*WHAT YOU WILL DO*
Report every line in the records below that holds the word "same".

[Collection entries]
□ □ □ □ □ □ □

Orthorhombic Eu3Rh8B6 from first principles

The starting structure is Materials Project mp-672322.

VASP relaxed the atoms and the lattice in PBE+U, with PBE PAW potentials (B, Rh_pv, Eu), a 520 eV cutoff, Gaussian smearing of 0.1 eV, U = 6 eV on Eu f and 6×6×6 k-points along the computed cell's own vectors. The spins are collinear and spin–orbit coupling is left out, so no moment has an orbital part. An atom's moment is the part within a sphere round it, so the atoms' moments needn't add up to the cell's. In a test, a search of spin orders like the one below ended with antiparallel spins for three in four known antiferromagnets, and with parallel ones for seven in eight ferromagnets.

Computing times, on virtual CPUs of a shared Intel Xeon server
Method | k-points | Work | Runs | Total CPU time
PBE+U (VASP) | 6×6×6 | 1 cell of 17 atoms, relaxed | 5 | 27 h
A total includes any relaxation, mostly from another method's geometry, and further runs for band edges, spin states, other properties or references, whose cells and meshes can differ.

The PBE+U formation energy is against the pure elements, each relaxed by the same method, and has no fitted corrections. In a test on known compounds, such values lay typically 0.05 eV per atom from measured enthalpies, and over 0.18 in one case of ten. It doesn't show whether the crystal is stable against other compounds.

The crystal is orthorhombic (Fmmm). Its 17-atom cell in JSON:
{"lattice_angstrom": [[5.588, 0.0, 0.0], [-2.794, -4.9963, 0.0], [-2.794, 0.0, -8.5669]], "species": ["B", "B", "B", "B", "B", "B", "Rh", "Rh", "Rh", "Rh", "Rh", "Rh", "Rh", "Rh", "Eu", "Eu", "Eu"], "fractional": [[0.1648, 0.3296, 0.0], [0.3334, 0.3272, 0.3397], [0.0062, 0.6728, 0.3397], [0.9938, 0.3272, 0.6603], [0.6666, 0.6728, 0.6603], [0.8352, 0.6704, 0.0], [0.0845, 0.5, 0.1691], [0.9155, 0.5, 0.8309], [0.25, 0.5, 0.5], [0.913, 0.0, 0.8261], [0.087, 0.0, 0.1739], [0.5845, 0.5, 0.1691], [0.4155, 0.5, 0.8309], [0.75, 0.5, 0.5], [0.6832, 0.0, 0.3664], [0.5, 0.0, 0.0], [0.3168, 0.0, 0.6336]]}

Spin moments in μB, in the same order of atoms:
PBE+U: −0.01 −0.01 −0.01 −0.01 −0.01 −0.01 −0.05 −0.05 −0.02 −0.04 −0.04 −0.05 −0.05 −0.02 6.71 6.71 6.71

Property | Method and value
Net spin moment of the 17-atom cell | PBE+U gives 20.81 μB
Formation energy | PBE+U gives −0.581 eV/atom
Volume | PBE+U gives 14.07 Å³ per atom

In PBE+U the state given has parallel spins, and no gap or one of under 0.1 eV. Its spins started with sizes of 7 μB on Eu. The crystal was first relaxed from a start with parallel spins, and two other patterns of signs were then tried at that geometry. The first state is the one given. The nearest other had antiparallel spins that don't cancel, with a net moment of 6.85 μB for this cell, and lay 10 meV per atom of Eu above it. So small a difference leaves the true order open. The relaxation kept the symmetry of the atoms and their starting spins. Any distortions of under 0.02 Å were then averaged out.

The measured lattice constant a is 5.537 Å (Jung, 1990), while PBE+U gives 5.588 Å. The measured lattice constant b is 9.847 Å (Jung, 1990), while PBE+U gives 9.993 Å. The measured lattice constant c is 17.099 Å (Jung, 1990), while PBE+U gives 17.134 Å.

□ □ □ □ □ □ □

*WORKED SOLUTION*
The PBE+U formation energy is against the pure elements, each relaxed by the same method, and has no fitted corrections. In a test on known compounds, such values lay typically 0.05 eV per atom from measured enthalpies, and over 0.18 in one case of ten. It doesn't show whether the crystal is stable against other compounds.
Spin moments in μB, in the same order of atoms:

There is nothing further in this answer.